I should make clear that my main problem with the series is not that it's bad history. Hell, I like Gladiator, and Rome is much more historically accurate than that. My problem with it is that it seems to me to be bad drama, that it can't make up it's mind whether it's I, Claudius for the 21st-century or a Roman Upstairs, Downstairs. As a result we keep being pulled away from the main story to these two characters who not even the writers seem terribly interested in, and I'm certainly not.

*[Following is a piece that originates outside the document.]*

Simulation summary

lone aluminum atom on a free-standing one-layer 1H-WSe2 membrane with a top-side Se vacancy dimer, where it lands from above; r²SCAN+rVV10 (remark: this method missed its lab check); vertical displacement from the sheet midplane, upward positive: 1.51 Å
single V atom on freestanding h-BN monolayer with a 21.8° tilt grain boundary of pentagon-heptagon (5-7) pairs containing B-B bonds, where it lands from below; r²SCAN+rVV10 (remark: this method missed its lab check); vertical displacement from the sheet midplane, upward positive: -1.92 Å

'Speed bumps' only throw me when they don't make sense in context. Take, for instance, the invented husband of Octavia. Now it is entirely true that on the death of Julia, Caesar proposed a marriage alliance between Pompey and Octavia, which would have involved he divorcing her husband. But Pompey refused the alliance and the divorce never took place. By having the divorce take place before making the marriage proposal, an entirely fictional husband has to be invented. More importantly, the scheming cunning Atia ends up looking stupid, someone who acts before she needs to. And we have to believe that the fictional Glabius is a person of no importance, because Atia would be even more stupid to dissolve a marriage alliance with one family if she did not have another better one securely in place. Which contradicts what has already been established, that female relatives of important men are used as political pawns - they don't get to marry for love. Again, my problem here is not that it's bad history (though it is), but that it's bad, incoherent writing. The main object of the sequence appears to be to get Kerry Condon to take her clothes off. (Almost all the nudity in Rome fails the 'dramatically necessary' test.)

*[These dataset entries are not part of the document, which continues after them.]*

Calculated properties

Y6Ni8Zn15 (Fm-3m) by r2SCAN meta-GGA → ΔH_f -0.37 eV per atom
orthorhombic K₂CoO₂ (Pnma, orthorhombic) by r²SCAN+rVV10 → ΔH_f -1.30 eV per atom
SmMg3Rh2Ag2 (P4/mmm) by r2SCAN meta-GGA → ΔH_f -0.41 eV per atom
NH4SiCl3 (R3c) by r²SCAN+D4 → ΔH_f -0.73 eV per atom
rhombohedral YPt₄Al₄ (R3̄m, rhombohedral) by r2SCAN meta-GGA → ΔH_f -1.09 eV per atom
CaMnS2 (R-3m) by r2SCAN meta-GGA → ΔH_f -1.72 eV per atom
B-V2O5 (C2/c) by r²SCAN+U → ΔH_f -2.25 eV per atom [lab value: V2O5 (orthorhombic, Pmmn): formation enthalpy -2.296 eV/atom (298 K)]
tetragonal Ce₂CrReN₆ (I4mm, tetragonal) by r2SCAN meta-GGA → ΔH_f -0.89 eV per atom
RbTiCl3 (P-6m2) by DFT (PBE) → ΔH_f -1.72 eV per atom [lab value: RbTiCl3 (phase not stated): formation enthalpy -246.6 kcal/mol]
monoclinic Mg₂Nb₃F₁₅ (P2/m, monoclinic) by r2SCAN meta-GGA → ΔH_f -3.31 eV per atom
tetragonal MnFeVO₆ (P4̄2₁m, tetragonal) by r²SCAN+U → ΔH_f -1.93 eV per atom
rhombohedral bismuth selenide (R3̄m, rhombohedral) by DFT (PBE) → ΔH_f -0.39 eV per atom [lab value: formation enthalpy -33.45 kcal/mol, or -0.2901 eV/atom (298 K, thermochemical measurement)]
cubic Rh₂ZnSi (Fm3̄m, cubic) by r2SCAN meta-GGA → ΔH_f -0.70 eV per atom
Tl3SrBr5 (P212121) by r²SCAN+rVV10 → ΔH_f -1.45 eV per atom
tetragonal TlCu₂S₂ (I4/mmm, tetragonal) by r2SCAN meta-GGA → ΔH_f -0.35 eV per atom
trigonal Ag₂PdF₆ (P3̄m1, trigonal) by r²SCAN+rVV10 → ΔH_f -1.43 eV per atom
CsPH2 (Amm2) by r2SCAN meta-GGA → ΔH_f -0.38 eV per atom
trigonal cesium hexafluoroantimonate (P3m1, trigonal) by PBE0 → ΔH_f -2.68 eV per atom
hexagonal NbI₃Br₂ (P6₃/mmc, hexagonal) by optB86b-vdW → ΔH_f -0.53 eV per atom
monoclinic Lu₂ZrO₅ (C2/m, monoclinic) by r2SCAN meta-GGA → ΔH_f -3.67 eV per atom
Rb2CuHgCl6 (C2/c) by r²SCAN+rVV10 → ΔH_f -1.42 eV per atom
tetragonal Cs₂HgPdCl₆ (P4/mmm, tetragonal) by r²SCAN+rVV10 → ΔH_f -1.46 eV per atom
YRh3Tl2 (C2/m) by r2SCAN meta-GGA → ΔH_f -0.38 eV per atom
hexagonal Cd₂Zn₂TlAs₃ (P6₃/mmc, hexagonal) by r²SCAN+rVV10 → ΔH_f -0.15 eV per atom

My other problem (and it's really more of a comment than a problem) is the 'Emperor's New Clothes' syndrome, that the programme has been sold as something it isn't. It's the same issue I have with Saving Private Ryan, which was sold as something Big and Important rather than the updated John Wayne war movie that it actually is. Your comment 'I'm ravished by the show. Lots of gratuitous sex and violence, by ROMANS!!!!' is illuminating, It shows that you're enjoying this as a Roman romp, in the full excessive tradition of Spartacus, Cleopatra, etc. Which is what it is. But the publicity has tried to sell it as something different, something serious, something that hasn't been seen before. And it's none of these.

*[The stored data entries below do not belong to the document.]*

Q: What does r2SCAN+rVV10 give for K(BF4)Xe2 in I-4?
A: The E_f is -2.4 eV per atom.

Q: What does HSE06 give for AlZnLiSb₂ in P4̄m2?
A: The E_f is -0.3 eV per atom.

Task: estimate the r²SCAN result for Ni₄TaHf₇ in Imma.
Answer: E_f -0.3 eV per atom

Task: estimate the HSE06 result for Th₃GeO₈ in P4/nbm.
Answer: E_f -3.4 eV per atom

Task: estimate the r2SCAN+rVV10 result for AlTiHfB₆ in P6̄m2.
Answer: E_f -0.7 eV per atom

Q: What does r2SCAN+rVV10 give for Bi₂Ge₃Te₆ in Cm?
A: The E_f is -0.1 eV per atom.
Experimentally, Bi2Ge3Te6 (R-3m) has a formation enthalpy of -266.9 kJ/mol (powder, 298 K, EMF of concentration cells).

Q: What does r²SCAN give for ScPt2In2 in P63/mmc?
A: The E_f is -0.8 eV per atom.

Task: estimate the r²SCAN result for PdAg3H in P4/mmm.
Answer: E_f 0.0 eV per atom

Task: estimate the r2SCAN+rVV10 result for Zr(SeO3)2 in Pa-3.
Answer: E_f -1.8 eV per atom
As measured, Zr(SeO3)2 (phase not stated) has a formation enthalpy of -1609.5 kJ/mol, or -1.8535 eV/atom (298.15 K, HF solution calorimetry).

Q: What does r2SCAN+rVV10 give for Sn₄AlInK₂ in Cc?
A: The E_f is -0.2 eV per atom.

Task: estimate the r2SCAN0 result for ScSe₂ in C2/m.
Answer: E_f -1.7 eV per atom

Task: estimate the r2SCAN+U result for V₂SiO₄ in Pmma.
Answer: E_f -2.5 eV per atom

Q: What does r2SCAN+rVV10 give for NaGeNbO5 in P21/c?
A: The E_f is -2.4 eV per atom.

Task: estimate the r2SCAN+U result for NiPbO₃ in R3̄.
Answer: E_f -1.1 eV per atom

Task: estimate the r2SCANh result for InBiO₃ in Pnma.
Answer: E_f -1.5 eV per atom

Task: estimate the r2SCAN+rVV10 result for CaO₂ in I4₁/acd.
Answer: E_f -2.2 eV per atom
In the lab, CaO2 (I4/mmm) shows a formation enthalpy of -661 kJ/mol (298 K).

Q: What does HSE06 give for Aurivillius-phase Ta₂Bi₂SrO₉ in Cmc2₁?
A: The E_f is -2.4 eV per atom.

Q: What does r2SCAN+rVV10 give for Pt₃Te₈ in R3̄?
A: The E_f is -0.3 eV per atom.

Q: What does r2SCAN+U give for AuCo₂O₄H in R3̄m?
A: The E_f is -1.0 eV per atom.

Q: What does r2SCAN+rVV10 give for RuZrRhTmTe₂ in R3m?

I will still watch the series, and doubtless still have fun watching it. It's certainly not boring, or completely unwatchable. But it's not genuinely serious drama either - more The Cleopatras than I, Claudius.


And to another:

I got the feeling that the writing perks up when dealing with the historical individuals as opposed to the fictional ones, but that may just be me not being particularly interested in Vorenus and Pullo. But yes, it's the indecision that causes problems for me. Either there should be more Vorenus and Pullo, to make it their story, or none at all, and stick to the historical principals. As it is, Vorenus and Pullo are in it enough to be distracting, but not enough to make me care about them.